--- Assigned task ---
From the entries below, tally the lines with "What" in them and reply with that figure only.

===== Exercise materials

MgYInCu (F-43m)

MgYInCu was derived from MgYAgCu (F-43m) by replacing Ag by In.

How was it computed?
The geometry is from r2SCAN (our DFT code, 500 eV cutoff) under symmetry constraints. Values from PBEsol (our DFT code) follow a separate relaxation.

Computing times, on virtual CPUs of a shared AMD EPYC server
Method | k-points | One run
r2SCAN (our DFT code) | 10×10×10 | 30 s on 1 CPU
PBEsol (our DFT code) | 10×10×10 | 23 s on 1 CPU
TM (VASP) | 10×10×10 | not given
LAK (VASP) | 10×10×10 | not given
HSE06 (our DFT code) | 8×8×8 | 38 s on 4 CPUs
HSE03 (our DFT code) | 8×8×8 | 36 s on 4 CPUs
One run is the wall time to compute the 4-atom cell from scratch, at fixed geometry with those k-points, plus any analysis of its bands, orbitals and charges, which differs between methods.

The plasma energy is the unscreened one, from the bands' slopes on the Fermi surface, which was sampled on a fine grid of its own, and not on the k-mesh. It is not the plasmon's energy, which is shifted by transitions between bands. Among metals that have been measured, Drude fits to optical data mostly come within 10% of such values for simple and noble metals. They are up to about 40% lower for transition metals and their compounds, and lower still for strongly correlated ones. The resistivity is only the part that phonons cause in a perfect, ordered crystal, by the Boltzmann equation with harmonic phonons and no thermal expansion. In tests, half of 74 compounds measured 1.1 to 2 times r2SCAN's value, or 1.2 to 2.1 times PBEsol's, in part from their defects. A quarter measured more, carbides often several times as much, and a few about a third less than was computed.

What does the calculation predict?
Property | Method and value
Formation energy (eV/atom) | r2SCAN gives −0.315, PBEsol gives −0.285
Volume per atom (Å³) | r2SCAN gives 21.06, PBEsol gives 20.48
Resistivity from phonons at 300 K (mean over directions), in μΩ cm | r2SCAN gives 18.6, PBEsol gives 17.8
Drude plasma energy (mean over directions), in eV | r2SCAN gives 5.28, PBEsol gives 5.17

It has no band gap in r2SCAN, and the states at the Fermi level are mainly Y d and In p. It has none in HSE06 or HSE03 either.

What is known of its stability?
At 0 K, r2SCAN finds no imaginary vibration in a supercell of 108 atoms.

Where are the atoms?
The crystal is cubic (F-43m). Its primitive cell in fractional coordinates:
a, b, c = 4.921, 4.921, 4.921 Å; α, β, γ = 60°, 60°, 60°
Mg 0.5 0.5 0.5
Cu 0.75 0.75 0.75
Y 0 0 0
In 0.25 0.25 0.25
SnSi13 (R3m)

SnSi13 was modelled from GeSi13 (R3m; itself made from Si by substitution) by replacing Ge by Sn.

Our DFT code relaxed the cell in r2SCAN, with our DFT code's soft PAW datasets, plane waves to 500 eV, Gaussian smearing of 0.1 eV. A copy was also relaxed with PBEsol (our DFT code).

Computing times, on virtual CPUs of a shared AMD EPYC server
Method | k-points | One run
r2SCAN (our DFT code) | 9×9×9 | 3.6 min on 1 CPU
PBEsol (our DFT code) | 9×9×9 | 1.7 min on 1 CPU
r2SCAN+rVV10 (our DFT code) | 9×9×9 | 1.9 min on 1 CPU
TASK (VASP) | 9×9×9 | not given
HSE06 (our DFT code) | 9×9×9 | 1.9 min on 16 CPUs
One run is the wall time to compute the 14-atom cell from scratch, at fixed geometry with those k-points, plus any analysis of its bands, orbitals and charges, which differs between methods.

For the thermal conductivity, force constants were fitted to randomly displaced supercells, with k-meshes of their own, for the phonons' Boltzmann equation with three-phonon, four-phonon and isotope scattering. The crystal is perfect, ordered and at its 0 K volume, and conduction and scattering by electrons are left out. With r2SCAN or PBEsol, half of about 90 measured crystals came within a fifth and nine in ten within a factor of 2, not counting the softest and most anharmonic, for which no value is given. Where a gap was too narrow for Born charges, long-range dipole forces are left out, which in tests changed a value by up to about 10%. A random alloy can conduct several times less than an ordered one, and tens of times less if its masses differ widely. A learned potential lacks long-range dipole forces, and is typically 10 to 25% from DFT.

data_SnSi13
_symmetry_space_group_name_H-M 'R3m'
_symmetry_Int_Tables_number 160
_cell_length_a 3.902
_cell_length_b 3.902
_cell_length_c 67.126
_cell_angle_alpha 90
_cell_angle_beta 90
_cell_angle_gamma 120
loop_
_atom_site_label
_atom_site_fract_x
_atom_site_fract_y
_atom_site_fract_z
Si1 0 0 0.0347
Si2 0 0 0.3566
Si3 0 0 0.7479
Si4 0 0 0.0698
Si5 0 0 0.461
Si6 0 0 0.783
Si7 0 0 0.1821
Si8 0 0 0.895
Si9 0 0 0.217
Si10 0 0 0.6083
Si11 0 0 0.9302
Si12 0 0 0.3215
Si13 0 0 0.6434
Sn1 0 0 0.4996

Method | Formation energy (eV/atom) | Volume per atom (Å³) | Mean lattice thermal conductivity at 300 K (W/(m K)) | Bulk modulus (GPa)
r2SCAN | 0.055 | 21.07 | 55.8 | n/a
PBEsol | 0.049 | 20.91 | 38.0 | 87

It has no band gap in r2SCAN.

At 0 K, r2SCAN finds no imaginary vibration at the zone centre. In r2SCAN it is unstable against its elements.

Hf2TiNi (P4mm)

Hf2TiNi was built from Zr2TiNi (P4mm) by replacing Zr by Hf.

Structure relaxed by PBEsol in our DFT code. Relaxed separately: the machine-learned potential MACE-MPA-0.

==========

--- Your response ---
2